For Ormsby who is married and takes care of his elderly parents, that insecurity has taken a toll.
"The stress of not knowing whether you are going to get work or have income for the following week to pay for just the essentials: food and rent."
He said the law change was a big relief.
Security guards will eventually be added to protections already in the Employment Relations Act for workers more at risk of restructures.
That means the country's 7800 security guards will be able to transfer their terms and conditions of employment to their new employer during a proposed restructure.
The new employer must also recognise the workers' entitlements to sick leave, annual holidays and unbroken continuous service.

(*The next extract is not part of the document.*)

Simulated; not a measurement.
{"formula": "Rb2ZnCl4", "space_group": "Pnma", "property": "dielectric response", "method": {"name": "r²SCAN perturbation theory for the field, and r²SCAN+rVV10 finite displacements for the vibrations, at 0 K", "program": "dft", "known_error": "In our tests against measurements, in r²SCAN, electronic permittivities of main-group and closed-shell compounds were typically 4% too high (65 crystals), and static ones under 20 were 4% off (85, mostly measured at room temperature)."}, "notes": ["The indices and the reflectance, at normal incidence, hold well below the gap and above the vibrations, and the polarisability is by Clausius and Mossotti's relation. A single permittivity is a mean over directions, and the single index and the reflectance follow from the mean electronic permittivity. The principal indices are listed lowest first, and the birefringence is their spread.", "Tensors have x along a and y in the plane of a and b, and a Born tensor is that of the atom at its site's listed position, with a row for each direction of the field. An element's sites are numbered in the structure's order.", "The listed frequencies are harmonic, at Γ and transverse, with each degenerate set given once. Stability away from Γ wasn't calculated.", "The remaining notes are on the crystal's structure and ground state.", "The gap of a halide in r²SCAN+rVV10 is typically 25 to 35% too narrow, by our tests."], "caution": "Some of these results are doubtful; see the notes after them.", "values": {"static_permittivity": 8.36, "electronic_permittivity": 2.55, "ionic_permittivity": 5.81, "refractive_index": 1.6, "principal_refractive_indices": [1.586, 1.597, 1.609], "birefringence": 0.022, "reflectance_below_the_gap": 0.053, "electronic_polarisability_Å3_per_formula_unit": 16.7, "static_permittivity_tensor": [[5.4, 0, 0], [0, 11.9, 0], [0, 0, 7.77]], "electronic_permittivity_tensor": [[2.59, 0, 0], [0, 2.55, 0], [0, 0, 2.52]], "born_charges_e": [{"site": "Rb1", "mean": 1.24, "tensor": [[1.26, 0, 0.01], [0, 1.18, 0], [-0.01, 0, 1.28]]}, {"site": "Rb2", "mean": 1.24, "tensor": [[1.35, 0, -0.01], [0, 1.22, 0], [0, 0, 1.16]]}, {"site": "Zn", "mean": 1.79, "tensor": [[1.87, 0, 0.02], [0, 1.81, 0], [0.03, 0, 1.69]]}, {"site": "Cl1", "mean": -1.06, "tensor": [[-1.53, 0, 0.01], [0, -0.81, 0], [0.01, 0, -0.82]]}, {"site": "Cl2", "mean": -1.08, "tensor": [[-0.95, 0, -0.19], [0, -0.86, 0], [-0.21, 0, -1.42]]}, {"site": "Cl3", "mean": -1.07, "tensor": [[-0.99, 0.14, 0.11], [0.2, -1.27, -0.27], [0.09, -0.25, -0.95]]}], "infrared_active_frequencies_cm-1": [25, 28, 31, 42, 50, 54, 62, 72, 78, 79, 82, 89, 91, 95, 102, 104, 110, 123, 124, 124, 130, 139, 148, 149, 289, 293, 297, 302, 307, 316, 317], "permittivity_that_each_adds": [1.59, 0.38, 0.15, 0.63, 0.92, 0.04, 0.01, 0.07, 0.26, 0.16, 0.05, 0.07, 0.09, 0.04, 0.19, 0.18, 0.05, 0.17, 0.02, 0.15, 0.02, 0.11, 0.16, 0.0, 0.07, 0.02, 0.11, 0.03, 0.08, 0.0, 0.01], "other_optical_frequencies_cm-1": [9, 20, 25, 27, 30, 35, 36, 37, 41, 50, 51, 52, 53, 58, 58, 60, 62, 66, 67, 73, 73, 74, 75, 80, 86, 90, 94, 102, 107, 107, 114, 119, 125, 125, 126, 128, 128, 134, 137, 151, 154, 283, 289, 297, 297, 297, 297, 298, 317, 320], "highest_polar_longitudinal_frequency_cm-1": 328}, "structure": {"cell": {"a": 9.23, "b": 7.092, "c": 12.513}, "sites": [["Rb", "4c", 0.0201, 0.25, 0.1743], ["Rb", "4c", 0.3726, 0.25, 0.9128], ["Zn", "4c", 0.2737, 0.25, 0.5763], ["Cl", "4c", 0.0161, 0.25, 0.9088], ["Cl", "4c", 0.1853, 0.25, 0.4074], ["Cl", "8d", 0.1757, 0.506, 0.6541]], "relaxed_in": "r²SCAN+rVV10", "starting_structure": "a calculated one from the Materials Project"}, "ground_state": {"method": "r²SCAN+rVV10", "program": "dft", "energy_above_hull_meV_per_atom": 0, "magnetic_order": "none"}, "notes_on_the_results": {"notes": ["Of the 5.81 that the ions add to the mean permittivity, 1.59 comes from the vibration at 25 cm⁻¹ (kinetic energy 89% Cl), 0.92 from that at 50 cm⁻¹ (69% Cl and 27% Rb) and 0.63 from that at 42 cm⁻¹ (77% Rb and 16% Cl). The polar vibrations' mean frequency, weighted by what each adds and taken over inverse squares, is 38 cm⁻¹.", "The lowest optical vibration's kinetic energy is 96% Cl, and the highest one's 74% Cl and 25% Zn.", "The lowest frequency is too near zero to tell whether the crystal would distort, since for such a vibration a real one under 20 cm⁻¹ can't be told from an imaginary one.", "The structure's symmetry forbids piezoelectricity."]}, "run_times": {"this_property": ["r²SCAN+rVV10 finite-difference Γ-point phonons with their ground state (28 atoms, 12 k-points): 2.4 min on 16 vCPUs (AMD EPYC).", "r²SCAN DFPT permittivity and Born charges with their ground state (28 atoms, 12 k-points, further k-points of its own for the field's response): 52 s on 16 vCPUs (AMD EPYC).", "Together these used 52 vCPU-minutes."]}}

If that new employer then makes them redundant because of the transfer situation, they may become eligible for redundancy entitlements.
Wood said the changes were long overdue.
"We've had the case in the past where people have transferred over, they might have worked for a company for ten years, they've built up a certain level of leave and a certain level of pay and they just go back to square one.
"It just doesn't seem fair or right for people who are generally not on good terms or conditions to begin with," he said.
E tū team leader Yvette Taylor wanted the changes made quickly.
"All the time security contracts are changing, so this is affecting people right now, we want the government to deliver on this as soon as possible, so as many security guards can have that security at work," she said.
Wood said there first needed to be consultation with the industry, workers and the union, to get the wording right before making changes to the law in March, coming into force mid-2021.
"As a matter of good practice, we say 'let's give it a couple of months' so people can become aware of the new law before it takes effect, so that's what takes us through to the middle of 2021," he said.
Security Association chief executive Gary Morrison said he was not against the changes, but he was unsure they were needed as improvements had already been made within the industry in recent years.
Instead, his big concern was how it would be enforced.
"There are a lot of good employers out there, there are a few ratbags as an industry and we are not sure this will necessarily address the ones who don't look after their staff fairly," he said.
Morrison hopes the government will have the workforce in place to ensure there's an even playing field for those who do stick to the rules.